Given the entries that follow, write out exactly the lines starting at the one containing "[r2SCAN+rVV10] C4H6S4 [No." and ending at the one containing "[r2SCAN+U+rVV10] K2Co(C2O4)2·6H2O [P21/c]: NN", both ends included, and only those.

=== Section Start ===

Calculated properties

[r2SCAN+rVV10] PdUSe6 [P-1]: dNN(Se–Se) = 2.31 Å, NN Pd–Se separation = 2.50 Å, NN U–Se separation = 2.74 Å
[r²SCAN] Ac(CN2)Br [P21/m]: NN C–N separation = 1.21 Å, NN Ac–N separation = 2.67 Å, NN Ac–Br separation = 3.26 Å
[r²SCAN] Zn3Y2Sr [No. 123]: NN Y–Zn separation = 3.03 Å, NN Sr–Zn separation = 3.38 Å
[r²SCAN] Al2IrSr [No. 166]: NN Ir–Al separation = 2.52 Å, NN Sr–Al separation = 3.30 Å
[r2SCAN+rVV10] C4H6S4 [No. 14]: NN C–H separation = 1.09 Å, dNN(C–C) = 1.50 Å, NN C–S separation = 1.65 Å
[r2SCAN+U+rVV10] VSnF2 [No. 12]: NN V–F separation = 2.08 Å, dNN(Sn–Sn) = 3.17 Å
[r2SCAN+rVV10] C13H17ClN2O3S [No. 2]: NN H–N separation = 1.02 Å, NN C–H separation = 1.08 Å, NN C–O separation = 1.22 Å, NN C–N separation = 1.34 Å, dNN(C–C) = 1.39 Å, NN C–S separation = 1.68 Å
[r²SCAN] In3Ir2Sc3 [No. 189]: NN Sc–Ir separation = 2.77 Å, NN Ir–In separation = 2.94 Å
[r2SCAN+U+rVV10] K2Co(C2O4)2·6H2O [P21/c]: NN H–O separation = 0.97 Å, NN C–O separation = 1.24 Å, NN Co–O separation = 2.06 Å, NN K–O separation = 2.74 Å
[r²SCAN] Ag3IF2 [No. 12]: NN Ag–F separation = 2.31 Å, NN Ag–I separation = 2.78 Å
[r²SCAN] KLi4Zn3F12 [Im-3]: NN Zn–F separation = 1.91 Å, NN Li–F separation = 2.00 Å, NN K–F separation = 2.74 Å
[r²SCAN] CeEr3S6 [P21/m]: NN Er–S separation = 2.63 Å, NN Ce–S separation = 2.91 Å
[r²SCAN] IrLa5Ge2 [No. 55]: NN La–Ir separation = 2.86 Å, NN La–Ge separation = 3.18 Å
[r²SCAN] Ca2Rh6B [Fm-3m]: NN Rh–B separation = 2.11 Å, NN Ca–Rh separation = 2.88 Å
[r²SCAN] NiIr4In5 [P4/mmm]: NN Ni–In separation = 2.71 Å, NN Ir–In separation = 2.79 Å
[r²SCAN] YbPd [Pm-3m]: NN Yb–Pd separation = 3.00 Å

DFT results

| Formula | System | Method | Remark | Mean H-Ni ICOHP (added H bonded to 4 Ni) [eV] | Mean H-Ni bond order ICOBI (added H bonded to 4 Ni) |
|---|---|---|---|---|---|
| H-adsorbed Ni(100) (θ = 1.0 H/nm², initially adsorbate-free surface) | 0.96 nm² supercell | r2SCAN+rVV10 | from a provisional projection | -1.08 | 0.15 |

DFT results

- Ni4B3 (No. 62): r²SCAN atomic volume 8.2 Å³ per atom; vs experiment: volume 8.36 Å³/atom (diffraction)
- ordered Hf0.5Zr0.5O2 (No. 59), under biaxial strain of -2% in the (001) plane: HSE06@PBE calculated minimum direct band gap 6.442 eV
- CuAu-ordered Ga2SbAs (P-4m2), +1.6% biaxial strain in the (110) plane: MACE-MPA-0 (machine-learned potential) total energy per atom referenced to zero strain 2.921 meV/atom, average in-plane stress (σ_xx + σ_yy)/2 (tensile > 0) 1.072 GPa
- SnGe3Si2N8 (No. 6), +0.8% [010] uniaxial strain: GGA-PBEsol atomic volume 12.4 Å³ per atom
- Ta2TiVC4 (No. 10), under biaxial strain of +1% in the (001) plane: GGA-PBE density of states within about 0.2 eV of the Fermi energy 0.419 states/eV per atom, total energy per atom referenced to zero strain 4.000 meV/atom, average in-plane stress (σ_xx + σ_yy)/2 (tensile > 0) 5.993 GPa
- Cs2Nb2I3Br3 (No. 38): GGA-PBEsol (remark: doubtful: it includes the strain energy of another functional's geometry) heat of formation -1.15 eV atom⁻¹
- PbHgSSe (No. 186): HSE06@PBE calculated minimum direct band gap 1.368 eV
- rock-salt MgSe (Fm-3m), +1.5% uniaxial strain along [110], other dimensions held: GGA-PBE total energy per atom referenced to zero strain 1.652 meV/atom, uniaxial stress σ (positive in tension) 1.660 GPa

## tetradymite (Bi<sub>2</sub>Te<sub>2</sub>S) (space group R-3m, rhombohedral), temperature: 600, bands: hse06, doping: 20
Boltzmann transport in two models of scattering (r2SCAN's bands fitted to HSE06's, with spin-orbit coupling) results
two-signed S(600 K): 0.0 μV/K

First-principles data

Compound  Case  Functional  Remark  Result
amorphous InGaZnO4 of low density (5.53 g/cm³)  Ga atom (bonded to 4 O; 2.34 Å from the defect) at interstitial H (charge +1; as a hydroxyl; nearest metals Ga at 2.3 Å, Ga at 2.3 Å, Zn at 2.5 Å, In at 2.9 Å and In at 3.0 Å)  HSE06 on r²SCAN geometries  such values missed their lab check; a learned potential made the glass; includes a lasting rearrangement of the glass  quadrupole coupling C_Q of ⁷¹Ga -22.9 MHz
amorphous phase of In-Ga-Zn-O with 1:4:1 cation stoichiometry  Ga atom (bonded to 6 O at 1.87 to 2.28 Å), quenched structure 2, no defects  r²SCAN  such values missed their lab check; a learned potential made the glass; the sign means little, as η is near 1  quadrupole coupling C_Q of ⁷¹Ga 14.1 MHz; field-gradient asymmetry η 0.90
amorphous phase of In-Ga-Zn-O with 1:3:2 cation stoichiometry  Ga atom (bonded to 4 O; 3.58 Å from the defect) at an O vacancy holding two H (charge 0; as two H on metals; the missing O was bonded to 2 Ga and 1 Zn; nearest metals Ga at 1.7 Å, Zn at 2.0 Å, Ga at 2.0 Å, Ga at 3.1 Å and In at 3.4 Å)  HSE06 on r²SCAN geometries  such values missed their lab check; a learned potential made the glass  quadrupole coupling C_Q of ⁷¹Ga 16.3 MHz
amorphous form of Ga2O3  Ga atom (with a share of the trapped electrons; neighbours O at 1.91, 1.93 and 2.10 Å; nearest metal Ga at 2.48 Å; 3.69 Å from the defect) at interstitial H (charge -1; as a hydroxyl; nearest metals Ga at 2.4 Å, Ga at 2.7 Å, Ga at 3.6 Å, Ga at 3.7 Å and Ga at 3.7 Å)  r²SCAN  such values missed their lab check; a learned potential made the glass; metals trap two of the electrons, and in HSE06 such forms are almost never as stable as charge +1  quadrupole coupling C_Q of ⁷¹Ga -35.6 MHz; field-gradient asymmetry η 0.45
amorphous phase of In-Ga-Zn-O with 2:2:1 cation stoichiometry  Ga atom (bonded to 4 O at 1.79 to 1.87 Å), quenched structure 4, no defects  r²SCAN  such values missed their lab check; a learned potential made the glass; the sign means little, as η is near 1  quadrupole coupling C_Q of ⁷¹Ga 16.9 MHz; field-gradient asymmetry η 0.98
amorphous In-Ga-O with In:Ga = 1:2  Ga atom (bonded to 4 O; 3.77 Å from the defect) at interstitial H (charge +1; as a hydroxyl; nearest metals Ga at 2.5 Å, Ga at 2.5 Å, Ga at 2.7 Å, Ga at 3.3 Å and Ga at 3.5 Å)  HSE06 on r²SCAN geometries  such values missed their lab check; a learned potential made the glass  quadrupole coupling C_Q of ⁷¹Ga -12.6 MHz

crystal & symmetry & system & functional & remark & average volume per atom [Å3/atom] & observed \\
\hline
AgAuAl2 & P-1 & 2 + 2 superlattice & HSE06 & - & 17 & - \\
GdYIn2Al4 & P4/mmm & 1 + 1 superlattice & HSE06 & - & 21 & - \\
Li2AgSb (lithium silver antimonide) & F-43m & - & PET-MAD-S 1.6 (machine-learned potential) & - & 18 & volume 17.83 Å³/atom (diffraction) \\
CoAuCuIn & P42/mmc & - & PBEsol & not the ground state; doubtful & 14 & - \\
Ga2AsP & Pmc21 & 1 + 1 superlattice & r2SCAN & - & 21 & - \\
Al2SbAs & Cmmm & superlattice with 1/1 periodicity & PBEsol & - & 27 & - \\
cubic Laves phase TiCo2 & - & - & LDA & - & 11 & volume 12.55 Å³/atom (diffraction) \\
Eu2HFCl2 & P21/m & superlattice with 2/2 periodicity & r2SCAN & - & 19 & - \\
U2SOTe2 & P-4m2 & superlattice with 1/1 periodicity & r2SCAN & - & 23 & - \\
L12 CoPt3 & - & - & r2SCAN & - & 15 & volume 14.06 Å³/atom (diffraction) \\
Ti2CoRhCu2 intermetallic & C2/m & superlattice with 2/2 periodicity & PBEsol & - & 13 & - \\
ScCoC2 (scandium cobalt carbide) & Amm2 & - & MACE-MPA-0 (machine-learned potential) & - & 11 & - \\
CrRu2ZnGa & Pmmn & 2 + 2 superlattice & r2SCAN & - & 13 & - \\
FeRuAlP (iron ruthenium aluminum phosphide) & Pmm2 & superlattice with 1/1 periodicity & HSE06 & doubtful: the cell isn't fully relaxed & 14 & - \\
CaMgLa2Ga8 intermetallic & P-4m2 & superlattice with 2/2 periodicity & PBEsol & - & 20 & - \\
MoTaO4 (molybdenum tantalum oxide) & P2/m & - & rev-vdW-DF2 & - & 13 & - \\
Ni2GaSnAl intermetallic & P2/c & superlattice with 2/2 periodicity & PBEsol & - & 15 & - \\
SbInO3 & R3c & - & PBEsol & - & 15 & - \\
Ti2CrWMn2 & P4mm & 1 + 1 superlattice & optB86b-vdW & - & 13 & - \\
hexagonal lanthanum oxide & - & - & HSE06 & - & 16 & La2O3 (Ia-3): volume 18.62 Å³/atom (diffraction) \\
rhombohedral cesium germanium iodide & - & - & PBEsol & doubtful: the k-mesh, or the interpolation on it, may be too coarse & 41 & volume 42.79 Å³/atom (293 K, diffraction) \\
Ti3Sn intermetallic & Pm-3m & - & MACE-MPA-0 (machine-learned potential) & - & 18 & - \\
Fe4PtNi intermetallic & P6/mmm & - & PET-OMat-S (machine-learned potential) & - & 11 & - \\
Mn10FeCo intermetallic & Cmmm & superlattice with 1/1 periodicity & MACE-MPA-0 (machine-learned potential) & - & 11 & - \\
columbite titanium dioxide & - & - & rigid-ion Morse (force field) & - & 10 & TiO2 (P42/mnm): volume 10.41 Å³/atom (diffraction) \\
NiPdB (nickel palladium boride) & P4/nbm & superlattice with 2/2 periodicity & HSE06 & - & 10 & - \\
La2Au2AlInGa4 & Pmm2 & superlattice with 1/1 periodicity & HSE06 & - & 21 & - \\
AgHgAlGaO4 & P-6m2 & superlattice with 2/2 periodicity & SevenNet-l3i5 (machine-learned potential) & - & 13 & - \\
Zn2In2As2SeS & Pm & superlattice with 1/1 periodicity & r2SCAN & - & 25 & - \\
CsBiTe2 (cesium bismuth telluride) & R3m & - & PBEsol & - & 40 & - \\
Mg3ZnSeSTe2 & Pm & superlattice with 2/2 periodicity & r2SCAN & - & 28 & - \\
ZnSnGePBi & P1 & - & PET-MAD-S 1.6 (machine-learned potential) & - & 25 & - \\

Simulation summary

With PBEsol, we obtain for Zr3CN2 in P-3m1, no. 164 (+0.75% isotropic strain within the (11-20) plane) a N(E) within ~0.2 eV of EF of 0.313 states/eV per atom, a strain-induced change in total energy of 2.141 meV/atom and a mean in-plane normal stress in the tension-positive convention of 3.805 GPa.
Calculations on KScHf2O6 in Amm2, no. 38 with PW91 yield a mean atomic volume of 14.0 A^3/atom.
With HSE06@PBE, we obtain for Ge5SiN8 in Pm, no. 6 (shear strain of +1.2% between the [010] and [001] directions) a calculated VBM–CBM gap of 3.73 eV.
With MACE-MPA-0+D3(BJ) (machine-learned potential), we obtain for Mg2ZnSTe2 in P3m1, no. 156 a lowest zone-center optical phonon frequency (negative if imaginary) of 26.70 cm-1.
With PBEsol, we obtain for fcc rhodium a compression modulus of 286 GPa. Measurements on it find a bulk modulus of 270.4 GPa (298 K, isothermal).
With optB88-vdW, we obtain for Zn2AsBr in R3m, no. 160 (remark: doubtful) an isotropic shear modulus μ (Hill approximation) of 9.58 GPa, an aggregate Young's modulus Y (VRH) of 26.45 GPa, a c11 of 66.51 GPa, a c12 of 52.11 GPa, a c13 of 15.79 GPa and a c33 of 50.15 GPa.
Calculations on 6H-zinc selenide in P63mc, no. 186 (ε_[1-100] = +1.5%, uniaxial) with HSE06+D3(BJ) yield a calculated lowest direct bandgap of 2.478 eV. Experiment gives unstrained ZnSe (F-43m) a band gap of 2.82 eV.
Calculations on IrSn2 in Fm-3m, no. 225 with PET-OMAD-S (machine-learned potential) yield a mean atomic volume of 21.2 A^3/atom. As measured, it has a volume of 21.22 Å³/atom (diffraction).
With PBE, we obtain for tantalum pentoxide (Ta2O5) in Pmmn, no. 59 (+1% isotropic strain within the (001) plane) a strain-induced change in total energy of 3.924 meV/atom and a mean in-plane normal stress in the tension-positive convention of 4.736 GPa.
Calculations on ScLuBiAlO6 in R3, no. 146 with SevenNet-l3i5 (machine-learned potential) yield a mean atomic volume of 12.4 A^3/atom.
Calculations on HfSSe in P2/m, no. 10 (+0.75% isotropic strain within the (100) plane) with PET-OMat-S+D3(BJ) (machine-learned potential) yield a lowest zone-center optical phonon frequency (negative if imaginary) of 60.26 cm-1.
Calculations on TiZrGe in Cmcm (+2.4% biaxial strain in the (001) plane) with RPBE yield a mean atomic volume of 19.5 A^3/atom.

Calculated properties

We ran SevenNet-0 (machine-learned potential) on GdNi2Pd2In (Imm2) and found that its energy of formation is -0.52 eV per atom.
NbRhAl2 in P4/mmm, tetragonal by DFT (PBEsol) => elastic Debye temperature θ_D 479.4 K
cristobalite-type PNO in I212121, orthorhombic, ε_[100] = +1.6%, uniaxial by RS-DDH => calculated energy gap 8.19 eV
TiSnS2Se2 in Pm, monoclinic, external pressure of 4 GPa by r2SCAN+D3(BJ) => maximum first-shell bond length around tin 2.647 angstrom, relative change in volume ΔV/V_0 -9.375 %
In3NAsSb in P3m1, trigonal, ε_[1-100] = +1%, uniaxial by HSE12 => N(E) within ~0.2 eV of E_F 0.130 states/eV per atom
CuO in P42/mmc by DFT (PBEsol) => frequency of the lowest Γ-point optical mode (negative values denote imaginary frequencies) 176.1 1/cm
TiZnAl2 in I4/mmm, tetragonal by SevenNet-l3i5 (machine-learned potential) => heat of formation -0.31 eV per atom; vs expt.: TiZnAl2 (alloy, Pm-3m): formation enthalpy -140 kJ/mol (300 K, direct drop calorimetry)
WMo3SSe7 in P3m1 by rVV10 => mean atomic volume 21.0 Å³ per atom
MgGa2SiN4 in I-42m, tetragonal, external pressure of 3 GPa by r2SCAN+D3(BJ) => frequency of the lowest Γ-point optical mode (negative values denote imaginary frequencies) 215.8 1/cm, mean electronic dielectric constant ε_∞ 4.722, mean long-wavelength refractive index 2.173, optical birefringence (extraordinary minus ordinary) 0.017
AgCuAl4 in P4/mmm, on the lattice of AgCuGa4 by HSE06 hybrid DFT => calculated energy gap 0.00 eV
Be3ZnS3Se in P3m1, trigonal by MACE-MPA-0 (machine-learned potential) => G_VRH 43.47 GPa, aggregate Young's modulus Y (VRH) 110.9 GPa, C11 132.3 GPa, C12 50.84 GPa, C13 46.61 GPa, C33 197.6 GPa
CuAgHgSnS4 in I-4, tetragonal, +2.25% biaxial strain in (001), no Poisson relaxation by B3PW91 => calculated energy gap 0.92 eV
ordered ZnSe0.5Te0.5 in R3m, rhombohedral by HISS => calculated energy gap 1.87 eV; vs expt.: ZnSe0.5Te0.5 (alloy, F-43m): band gap 2.3 eV
TiRhPtAu in Pmmm, orthorhombic, lattice parameters set to ZrRhPtAu values by r2SCAN meta-GGA => Fermi-surface average of v_F 2.523 10⁵ m/s
InHOSe in P21/m, monoclinic, lattice parameters set to LuHOSe values by r2SCAN meta-GGA => mean distance to the closest neighbouring atom 1.732 angstrom, In-site bond length averaged over the 3 nearest neighbours 2.325 angstrom
TiIrCu in Cmcm, orthorhombic by PET-OMAD-S (machine-learned potential) (remark: without LO-TO splitting) => highest optical phonon frequency at Γ 289 1/cm
ordered RhCd0.5Hg1.5 in Cmmm, orthorhombic, ε_[010] = +3%, uniaxial by SOGGA11 => mean atomic volume 18.7 Å³ per atom
Nb2P3 in P-6m2, hexagonal by HISS+SOC => calculated energy gap 0.00 eV
NbW2TiC4 in Cmm2, orthorhombic by DFT (PBEsol) => frequency of the lowest Γ-point optical mode (negative values denote imaginary frequencies) 153.9 1/cm, electron-phonon coupling strength λ 0.966, electron MFP at 300 K 2.026 nm
Sr2YAlAg2Se6 in Cm, monoclinic by HISS+SOC => calculated energy gap 1.72 eV
Ti3S2Se4 in P3m1, trigonal, biaxial ε_∥ = +0.5%, (0001) plane by rVV10 => frequency of the lowest Γ-point optical mode (negative values denote imaginary frequencies) 24.99 1/cm
Rh2O3(II)-type Ga2O3, +2% biaxial strain in (100), no Poisson relaxation by PET-OMat-S+D3(BJ) (machine-learned potential) => strain energy per atom 10.49 meV per atom, mean in-plane stress (negative in compression) 8.209 GPa
SbO in P-3m1, trigonal by HSE06+D3(BJ) => mean atomic volume 17.3 Å³ per atom
In3P2Sb in I-4m2, tetragonal by DFT (PBEsol) (remark: without LO-TO splitting) => highest optical phonon frequency at Γ 299 1/cm; vs expt.: In3P2Sb (alloy, F-43m): highest zone-centre phonon 295 cm⁻¹ (film, room-temperature Raman scattering)
CuGa3P2Se2 in P-4m2, tetragonal by HLE17 => calculated E_g (direct) 0.954 eV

GeNbSe (P4/nmm, #129) by r2SCAN → shear modulus 32 GPa, modulus of elasticity 79 GPa
PdCr2O6 (Pnnm) by r2SCAN → shear modulus 88 GPa, modulus of elasticity 226 GPa
Cu2VO3(PO4) (P-1, #2) by r2SCAN+U+rVV10 → ΔHf -1.83 eV atom⁻¹
C36 MgNi2 by r2SCAN (remark: the magnetic order is undecided) → net magnetic moment μ 0.18 μ_B/atom
PbTiO3 (100) (Amm2, #38) by r2SCAN → valence band maximum below the vacuum level 5.69 eV [measured: PbTiO3 (P4mm): ionisation energy = 6.9 eV (valence band maximum relative to vacuum)]
ScHfN2 (R-3m, #166) by r2SCAN → ΔHf -2.11 eV atom⁻¹
CaBi2Se4 (R-3m, #166) by r2SCAN+rVV10 → net magnetic moment μ 0.00 μ_B/atom
Tl2Ti2O5 (C2/m) by r2SCAN, harmonic → r2SCAN frequency of the lowest optical mode at Γ (negative values denote imaginary frequencies) 34 cm⁻¹, r2SCAN frequency of the highest-lying Γ phonon before the LO-TO correction 808 cm⁻¹, lowest wavenumber of the cell-doubling phonons calculated with r2SCAN (negative if imaginary) 20 cm⁻¹, largest-magnitude imaginary frequency in the r2SCAN phonon spectrum (shown as negative, 0 if none) 0 cm⁻¹, highest frequency in the r²SCAN phonon dispersion 875 cm⁻¹, mean phonon wavenumber at the r²SCAN level 299 cm⁻¹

Simulation summary

We ran HSE06 on r2SCAN geometries on SnO2 (P42/mnm) heavily doped with Nb to 1.7×10²¹ cm⁻³ (6.25% substitution of Sn) (neutral dopants arranged periodically, fixed undoped r2SCAN cell, without spin-orbit interaction) (remark: not checked against measurements) and found that its theoretical mean energy of the majority-spin Nb d level in the gap (above the valence band edge) is 2.95 eV, its theoretical bottom of the majority-spin Nb d level in the gap (above the valence band edge) is 2.94 eV, its theoretical top of the majority-spin Nb d level in the gap (above the valence band edge) is 2.96 eV, its filling of the majority-spin Nb d level in the gap is 100 % and its share on Nb of the majority-spin Nb d level in the gap is 76 %.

=== Section End ===

* **SOLUTION FOR THIS PROBLEM**:
[r2SCAN+rVV10] C4H6S4 [No. 14]: NN C–H separation = 1.09 Å, dNN(C–C) = 1.50 Å, NN C–S separation = 1.65 Å
[r2SCAN+U+rVV10] VSnF2 [No. 12]: NN V–F separation = 2.08 Å, dNN(Sn–Sn) = 3.17 Å
[r2SCAN+rVV10] C13H17ClN2O3S [No. 2]: NN H–N separation = 1.02 Å, NN C–H separation = 1.08 Å, NN C–O separation = 1.22 Å, NN C–N separation = 1.34 Å, dNN(C–C) = 1.39 Å, NN C–S separation = 1.68 Å
[r²SCAN] In3Ir2Sc3 [No. 189]: NN Sc–Ir separation = 2.77 Å, NN Ir–In separation = 2.94 Å
[r2SCAN+U+rVV10] K2Co(C2O4)2·6H2O [P21/c]: NN H–O separation = 0.97 Å, NN C–O separation = 1.24 Å, NN Co–O separation = 2.06 Å, NN K–O separation = 2.74 Å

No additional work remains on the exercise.